> **Activity**: Set down word for word the lines that begin the entries and run through the line containing "aqueous hydrolysis of". Give nothing further.

Records from a data collection
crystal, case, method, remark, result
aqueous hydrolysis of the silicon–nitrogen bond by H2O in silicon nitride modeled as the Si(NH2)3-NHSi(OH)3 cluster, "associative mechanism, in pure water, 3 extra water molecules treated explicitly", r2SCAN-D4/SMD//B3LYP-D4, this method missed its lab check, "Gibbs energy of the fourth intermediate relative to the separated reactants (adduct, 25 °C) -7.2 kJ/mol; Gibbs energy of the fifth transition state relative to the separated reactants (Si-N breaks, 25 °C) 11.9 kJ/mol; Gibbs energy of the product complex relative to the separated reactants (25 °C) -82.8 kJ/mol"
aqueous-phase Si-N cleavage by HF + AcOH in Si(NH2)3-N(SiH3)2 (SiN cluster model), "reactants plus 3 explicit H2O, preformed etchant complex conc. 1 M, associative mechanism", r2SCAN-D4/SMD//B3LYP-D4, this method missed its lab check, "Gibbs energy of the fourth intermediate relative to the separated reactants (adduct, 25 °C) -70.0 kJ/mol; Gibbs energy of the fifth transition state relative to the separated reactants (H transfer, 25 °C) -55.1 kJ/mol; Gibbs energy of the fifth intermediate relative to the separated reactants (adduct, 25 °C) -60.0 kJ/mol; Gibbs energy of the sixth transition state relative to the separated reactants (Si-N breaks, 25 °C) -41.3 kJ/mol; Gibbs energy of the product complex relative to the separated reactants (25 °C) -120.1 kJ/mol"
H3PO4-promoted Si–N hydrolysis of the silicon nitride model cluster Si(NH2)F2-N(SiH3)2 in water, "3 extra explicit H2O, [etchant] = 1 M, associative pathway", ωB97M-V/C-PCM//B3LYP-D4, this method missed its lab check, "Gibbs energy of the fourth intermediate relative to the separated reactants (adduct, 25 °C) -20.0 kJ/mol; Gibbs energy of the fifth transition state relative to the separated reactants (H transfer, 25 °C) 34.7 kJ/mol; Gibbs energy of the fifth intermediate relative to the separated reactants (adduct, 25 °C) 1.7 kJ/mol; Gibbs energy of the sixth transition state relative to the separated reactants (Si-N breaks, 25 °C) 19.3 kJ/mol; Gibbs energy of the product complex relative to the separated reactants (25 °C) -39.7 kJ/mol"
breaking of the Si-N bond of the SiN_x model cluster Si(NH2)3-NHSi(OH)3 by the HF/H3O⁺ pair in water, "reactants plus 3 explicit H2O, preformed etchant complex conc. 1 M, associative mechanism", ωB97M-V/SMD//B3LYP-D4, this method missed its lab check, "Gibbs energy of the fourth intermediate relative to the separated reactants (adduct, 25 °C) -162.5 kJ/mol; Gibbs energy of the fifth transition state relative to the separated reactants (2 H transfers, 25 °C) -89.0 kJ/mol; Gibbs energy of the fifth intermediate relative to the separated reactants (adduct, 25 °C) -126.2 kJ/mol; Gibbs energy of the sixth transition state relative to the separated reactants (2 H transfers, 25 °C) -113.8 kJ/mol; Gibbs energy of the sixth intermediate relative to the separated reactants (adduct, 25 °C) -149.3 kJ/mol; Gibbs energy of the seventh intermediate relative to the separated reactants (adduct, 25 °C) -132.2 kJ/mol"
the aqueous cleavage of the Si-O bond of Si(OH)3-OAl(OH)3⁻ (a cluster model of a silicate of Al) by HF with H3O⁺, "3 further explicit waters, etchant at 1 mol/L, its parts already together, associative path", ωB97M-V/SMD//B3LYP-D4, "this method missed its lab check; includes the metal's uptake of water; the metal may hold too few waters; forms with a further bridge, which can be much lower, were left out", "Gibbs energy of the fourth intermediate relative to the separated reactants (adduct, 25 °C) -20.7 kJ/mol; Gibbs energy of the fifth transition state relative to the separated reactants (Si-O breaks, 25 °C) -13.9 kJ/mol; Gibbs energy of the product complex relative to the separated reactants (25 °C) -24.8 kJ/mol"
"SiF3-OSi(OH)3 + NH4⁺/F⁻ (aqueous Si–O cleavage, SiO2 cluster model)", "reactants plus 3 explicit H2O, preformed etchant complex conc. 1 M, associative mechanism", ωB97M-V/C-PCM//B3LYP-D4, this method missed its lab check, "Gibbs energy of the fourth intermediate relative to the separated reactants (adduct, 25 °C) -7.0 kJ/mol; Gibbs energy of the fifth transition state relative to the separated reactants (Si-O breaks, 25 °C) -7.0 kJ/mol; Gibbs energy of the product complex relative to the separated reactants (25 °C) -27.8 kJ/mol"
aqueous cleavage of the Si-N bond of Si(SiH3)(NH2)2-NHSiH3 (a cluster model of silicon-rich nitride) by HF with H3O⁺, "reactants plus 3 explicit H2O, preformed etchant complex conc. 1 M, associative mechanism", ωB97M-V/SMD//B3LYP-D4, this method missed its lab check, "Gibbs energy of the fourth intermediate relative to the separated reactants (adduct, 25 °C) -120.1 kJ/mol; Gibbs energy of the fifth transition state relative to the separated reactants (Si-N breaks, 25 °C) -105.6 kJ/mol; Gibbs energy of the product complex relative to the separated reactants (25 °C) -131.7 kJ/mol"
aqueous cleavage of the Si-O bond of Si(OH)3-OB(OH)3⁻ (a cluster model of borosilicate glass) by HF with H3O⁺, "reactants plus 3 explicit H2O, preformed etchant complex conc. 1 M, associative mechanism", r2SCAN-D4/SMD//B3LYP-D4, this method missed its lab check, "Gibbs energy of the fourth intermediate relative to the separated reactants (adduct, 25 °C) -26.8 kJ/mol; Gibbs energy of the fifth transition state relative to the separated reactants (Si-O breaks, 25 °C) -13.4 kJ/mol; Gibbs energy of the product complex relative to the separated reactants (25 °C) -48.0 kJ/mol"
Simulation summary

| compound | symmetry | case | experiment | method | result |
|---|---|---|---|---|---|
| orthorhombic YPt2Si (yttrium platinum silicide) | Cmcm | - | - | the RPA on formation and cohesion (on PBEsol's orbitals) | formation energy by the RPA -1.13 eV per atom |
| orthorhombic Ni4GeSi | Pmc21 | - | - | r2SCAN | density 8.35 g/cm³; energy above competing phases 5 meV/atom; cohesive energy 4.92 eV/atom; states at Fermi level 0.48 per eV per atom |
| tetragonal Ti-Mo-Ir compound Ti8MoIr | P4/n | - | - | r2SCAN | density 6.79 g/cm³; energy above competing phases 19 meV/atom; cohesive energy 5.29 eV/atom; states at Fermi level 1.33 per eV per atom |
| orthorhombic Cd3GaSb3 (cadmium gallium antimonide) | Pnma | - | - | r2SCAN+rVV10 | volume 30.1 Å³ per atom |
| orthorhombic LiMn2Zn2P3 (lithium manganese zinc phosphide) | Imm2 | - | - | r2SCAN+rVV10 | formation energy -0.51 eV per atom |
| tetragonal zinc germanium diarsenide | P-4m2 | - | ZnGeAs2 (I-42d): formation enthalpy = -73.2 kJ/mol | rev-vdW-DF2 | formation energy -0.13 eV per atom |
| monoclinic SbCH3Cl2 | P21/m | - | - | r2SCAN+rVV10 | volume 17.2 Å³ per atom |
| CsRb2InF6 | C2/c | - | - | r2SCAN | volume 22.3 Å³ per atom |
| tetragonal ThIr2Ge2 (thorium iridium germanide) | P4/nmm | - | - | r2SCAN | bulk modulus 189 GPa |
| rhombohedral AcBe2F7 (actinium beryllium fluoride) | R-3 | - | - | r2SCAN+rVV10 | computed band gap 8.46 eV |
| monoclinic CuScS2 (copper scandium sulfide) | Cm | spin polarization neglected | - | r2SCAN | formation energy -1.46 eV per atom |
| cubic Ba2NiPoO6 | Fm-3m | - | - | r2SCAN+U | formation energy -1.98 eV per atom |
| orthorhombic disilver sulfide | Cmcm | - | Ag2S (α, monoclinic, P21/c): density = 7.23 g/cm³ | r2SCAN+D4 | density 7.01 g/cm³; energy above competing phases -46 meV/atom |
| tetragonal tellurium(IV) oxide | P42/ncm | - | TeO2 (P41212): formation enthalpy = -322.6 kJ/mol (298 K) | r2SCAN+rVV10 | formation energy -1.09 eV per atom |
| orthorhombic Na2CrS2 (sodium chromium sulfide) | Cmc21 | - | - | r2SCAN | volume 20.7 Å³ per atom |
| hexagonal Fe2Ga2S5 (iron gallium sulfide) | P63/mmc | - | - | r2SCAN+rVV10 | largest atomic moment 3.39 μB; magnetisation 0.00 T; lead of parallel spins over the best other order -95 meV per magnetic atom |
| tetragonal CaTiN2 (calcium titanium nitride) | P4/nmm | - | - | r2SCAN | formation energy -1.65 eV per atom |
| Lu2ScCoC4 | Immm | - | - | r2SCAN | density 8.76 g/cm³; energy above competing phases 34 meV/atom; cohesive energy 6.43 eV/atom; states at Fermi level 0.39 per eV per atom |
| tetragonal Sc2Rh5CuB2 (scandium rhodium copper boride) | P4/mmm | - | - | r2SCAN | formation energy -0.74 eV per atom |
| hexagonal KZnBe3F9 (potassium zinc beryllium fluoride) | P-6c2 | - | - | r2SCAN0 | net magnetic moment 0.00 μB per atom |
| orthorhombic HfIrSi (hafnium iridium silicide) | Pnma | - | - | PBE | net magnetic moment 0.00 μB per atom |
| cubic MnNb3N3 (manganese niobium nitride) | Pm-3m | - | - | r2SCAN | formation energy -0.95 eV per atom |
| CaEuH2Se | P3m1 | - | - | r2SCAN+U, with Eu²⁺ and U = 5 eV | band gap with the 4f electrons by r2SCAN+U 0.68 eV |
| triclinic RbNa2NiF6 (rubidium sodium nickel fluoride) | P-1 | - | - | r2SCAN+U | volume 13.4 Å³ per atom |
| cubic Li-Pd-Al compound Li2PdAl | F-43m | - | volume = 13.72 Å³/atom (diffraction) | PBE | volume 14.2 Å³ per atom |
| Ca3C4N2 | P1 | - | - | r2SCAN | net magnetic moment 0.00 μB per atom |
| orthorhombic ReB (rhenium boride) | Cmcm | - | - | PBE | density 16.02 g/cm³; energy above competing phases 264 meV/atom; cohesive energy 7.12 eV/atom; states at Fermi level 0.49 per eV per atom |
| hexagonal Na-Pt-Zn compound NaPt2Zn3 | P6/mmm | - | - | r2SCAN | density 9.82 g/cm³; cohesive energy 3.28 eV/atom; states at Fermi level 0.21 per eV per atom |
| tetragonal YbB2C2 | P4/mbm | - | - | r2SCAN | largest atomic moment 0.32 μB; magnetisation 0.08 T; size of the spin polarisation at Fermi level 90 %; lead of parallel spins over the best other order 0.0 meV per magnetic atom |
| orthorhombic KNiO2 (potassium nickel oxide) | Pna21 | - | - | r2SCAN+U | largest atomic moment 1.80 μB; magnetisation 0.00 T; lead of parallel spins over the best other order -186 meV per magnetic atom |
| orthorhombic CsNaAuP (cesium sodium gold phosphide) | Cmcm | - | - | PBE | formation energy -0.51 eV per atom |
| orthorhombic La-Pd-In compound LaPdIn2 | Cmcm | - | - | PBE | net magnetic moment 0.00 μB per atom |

> **Reply to the exercise**:
crystal, case, method, remark, result
aqueous hydrolysis of the silicon–nitrogen bond by H2O in silicon nitride modeled as the Si(NH2)3-NHSi(OH)3 cluster, "associative mechanism, in pure water, 3 extra water molecules treated explicitly", r2SCAN-D4/SMD//B3LYP-D4, this method missed its lab check, "Gibbs energy of the fourth intermediate relative to the separated reactants (adduct, 25 °C) -7.2 kJ/mol; Gibbs energy of the fifth transition state relative to the separated reactants (Si-N breaks, 25 °C) 11.9 kJ/mol; Gibbs energy of the product complex relative to the separated reactants (25 °C) -82.8 kJ/mol"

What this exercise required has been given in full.